_Passage to read_:
Albert Jolis (1912–2000) was an American diamond dealer, head of the international firm Diamond Distributors, Inc, and a fund-raising anti-communist, serving in the 1980s as board chairman of Resistance International.

World War II and its aftermath

Jolis served in the Office of Strategic Services (OSS) with William Casey under Bill Donovan during World War II.

In a letter to Arthur Koestler on 19 March 1946 George Orwell wrote that "Bert Jolis is very much of our way of thinking”.[1] They were planning to set up an anti-totalitarian League and Orwell had been talking to an American acquaintance about the sister organisation in the USA, the International Rescue Committee.[2]

Implementing the Reagan Doctrine

After retiring from business, Jolis helped to create the anti-communist Resistance International (1983–1988) and the National Council to Support the Democracy Movements with Soviet dissidents Vladimir Bukovsky, Vladimir Maximov and Eduard Kuznetsov,[3] and, among others, Jeane Kirkpatrick, Martin Colman, Jack Kemp, Richard Perle, and Midge Decter.

_Instructions for the task_:
Use the text on Albert Jolis to answer these questions.
(a) What was the name of the international firm that Jolis headed?
(b) On what date did George Orwell write the letter to Arthur Koestler that mentions "Bert Jolis"?
(c) Which three Soviet dissidents are named in the text?

_Information shown_:
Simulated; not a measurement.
{"fragment": "CCHC", "formula": "C3H", "face": "Al₃Ti(110)", "about": "Part of a network of reactions for the thermal atomic layer deposition of Al3Ti on itself. The slab was cut from the crystal at rev-vdW-DF2's lattice (a = 3.833, c = 8.610 Å), and is 8.1 Å thick, with its lowest 57% of atoms held and Al outermost. In rev-vdW-DF2 it had the lowest surface energy of 23 endings of 9 low-index faces that aren't polar, each in its smallest cell, at chemical potentials midway between those of the film's equilibria with its two neighbouring solids. In rev-vdW-DF2's tests of this slab with Cl, CO and an adatom, a finer k-mesh than the energies' moved an energy of adsorption by up to 0.03 eV (1.9%), a wider cell (where the site was the same) by 0.007 eV (0.5%), and more held layers by 0.07 eV (4.5%), where the percentages are of those energies' mean size.", "method": "Plane-wave PAW DFT. rev-vdW-DF2 made the structures and vibrations, from starts that learned potentials proposed, and r²SCAN+rVV10, optB88-vdW and RPBE are single points on those structures. optB88-vdW is close kin to rev-vdW-DF2, so their agreement shows little, and RPBE has no dispersion, so it binds large fragments too weakly. A star marks what is adsorbed. Each fragment is alone in its cell on a clean face, where a film that grows is crowded and rough. Energies are electronic, with no zero-point energy unless they say so. The slab is Al66Ti18, with its lowest 48 atoms held, in a cell of 1.40 nm² by 22.5 Å, with a dipole correction. Its k-mesh is 2×2 shifted for structures and 3×3 shifted for energies, which are extrapolated from a Gaussian smearing of 0.2 eV. Each energy had a search for lower electronic states. rev-vdW-DF2's also tested for a magnet, and the other methods have spin only where it found one. Free molecules and solids were relaxed in rev-vdW-DF2 too, in cells and meshes of their own, and each method has one cutoff for them and the slab. Atoms count as bonded within 1.22 times the sum of their covalent radii plus 0.1 Å, and hollows of different stacking aren't told apart.", "search": "The learned potential PET-MAD relaxed 112 starts, which were made by docking it at random sites. It then tried 64 changes to the lowest. Another learned potential relaxed 144 more starts. DFT relaxed 2 of the proposed structures.", "known_errors": ["Against 9 binding energies of H, O and small molecules on Ru, Rh and Ir, derived from measurements, the mean absolute error was 0.33 eV (29% of the mean size) in rev-vdW-DF2, 0.49 (43%) in r²SCAN+rVV10, 0.33 (29%) in optB88-vdW and 0.29 (25%) in RPBE. In rev-vdW-DF2, all of them were too strong. RPBE's error is mostly that of NH₃ and two alkanes, which it binds too weakly or not at all. In rev-vdW-DF2, 7 differences between them of over 0.2 eV (0.61 on average) were 25% off, and 100% had the right sign. So rev-vdW-DF2 missed our pass mark (0.2 eV and 25%, with differences under 50% off and 85% right in sign). Trends between faces are barely tested. No measured case had a halogen, a precursor or a large ligand, or was on Mo or a compound.", "A random 75 early fragments were searched again, about three times as hard and from another seed. In rev-vdW-DF2 that found a state over 0.1 eV lower (3% of a mean formation energy) in 6 of them, by at most 0.8 eV. The larger ones among them had had about 50 to 65 starts on PET-MAD, where later ones have 112."], "first_starts_that_became_something_else_on_PET-MAD": {"cyclo[CCCH]*": 17}, "formation_energy_eV": {"reaction": "3 CH4(g) → CCHC* + 5.5 H2(g)", "rev-vdW-DF2": 4.02, "r²SCAN+rVV10": 4.58, "optB88-vdW": 3.88, "RPBE": 5.06, "range": "1.18 eV, 27% of their mean size (0.70 eV without RPBE)", "signs": "agree"}, "in_rev-vdW-DF2": {"bonded": "C to 2 Al and 1 Ti (×2); C to 1 Ti", "bonds_to_the_slab_Å": {"C1–Al(s)": [1.93, 1.98], "C1–Ti(s)": [2.24], "C2–Ti(s)": [2.38], "C4–Al(s)": [1.93, 1.98], "C4–Ti(s)": [2.24]}, "own_bonds_Å": {"C1–C2": 1.41, "C2–H3": 1.11, "C2–C4": 1.41}, "bader_charge_e": -3.37, "bader_charges_e": {"C1": -1.66, "C2": -0.05, "H3": -0.0, "C4": -1.66}, "work_function_eV": {"clean": 4.3, "with_it": 4.33}, "d_band_centre_of_the_bonded_atoms_when_clean_eV": 1.23, "largest_move_of_a_slab_atom_Å": 0.34, "wavenumbers_cm-1": "285 291 376 428 468 487 642 885 1184 1262 1333 2861", "poses_and_their_eV_above_it_on_the_structures_mesh": [["C to 2 Al and 1 Ti (×2); C to 1 Ti", 0.0], ["C to 3 Al and 1 Ti (×2)", 0.48]], "structure_Å": "C1 0.00 0.00 0.80; C2 -0.48 1.24 1.27; H3 -1.46 1.24 1.79; C4 0.00 2.49 0.80; Ti(s) 0.00 1.24 -1.06; Al(s) -1.44 -1.19 0.15; Al(s) 1.49 -1.00 0.11; Al(s) 1.50 3.49 0.11; Al(s) -1.44 3.68 0.15"}, "run_times": ["a search for a fragment's poses with the learned potential PET-MAD (88 atoms): 661 s on 16 vCPUs (Intel Xeon).", "relaxations with a learned potential, and not DFT (88 atoms): 20 s on one shared H100.", "rev-vdW-DF2 relaxation of a slab, 3 runs (84 to 88 atoms): 22 to 95 s each on 16 vCPUs (AMD EPYC, Intel Xeon).", "rev-vdW-DF2 single point on a slab, with a search for lower electronic states, 3 runs (84 to 88 atoms): 23 to 505 s each on 16 vCPUs (AMD EPYC, Intel Xeon).", "r²SCAN+rVV10 single point on a slab, with a search for lower electronic states, 2 runs (84 to 88 atoms): 97 to 110 s each on 16 vCPUs (AMD EPYC).", "optB88-vdW single point on a slab, with a search for lower electronic states, 2 runs (84 to 88 atoms): 42 to 43 s each on 16 vCPUs (AMD EPYC, Intel Xeon).", "RPBE single point on a slab, with a search for lower electronic states, 2 runs (84 to 88 atoms): 22 to 31 s each on 16 vCPUs (AMD EPYC).", "rev-vdW-DF2 force constants of an adsorbate by finite differences in the DFT code (88 atoms): 284 s on 16 vCPUs (AMD EPYC)."]}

_Answer for this exercise_:
(a) The firm was Diamond Distributors, Inc.
(b) Orwell wrote the letter on 19 March 1946.
(c) The three Soviet dissidents are Vladimir Bukovsky, Vladimir Maximov and Eduard Kuznetsov.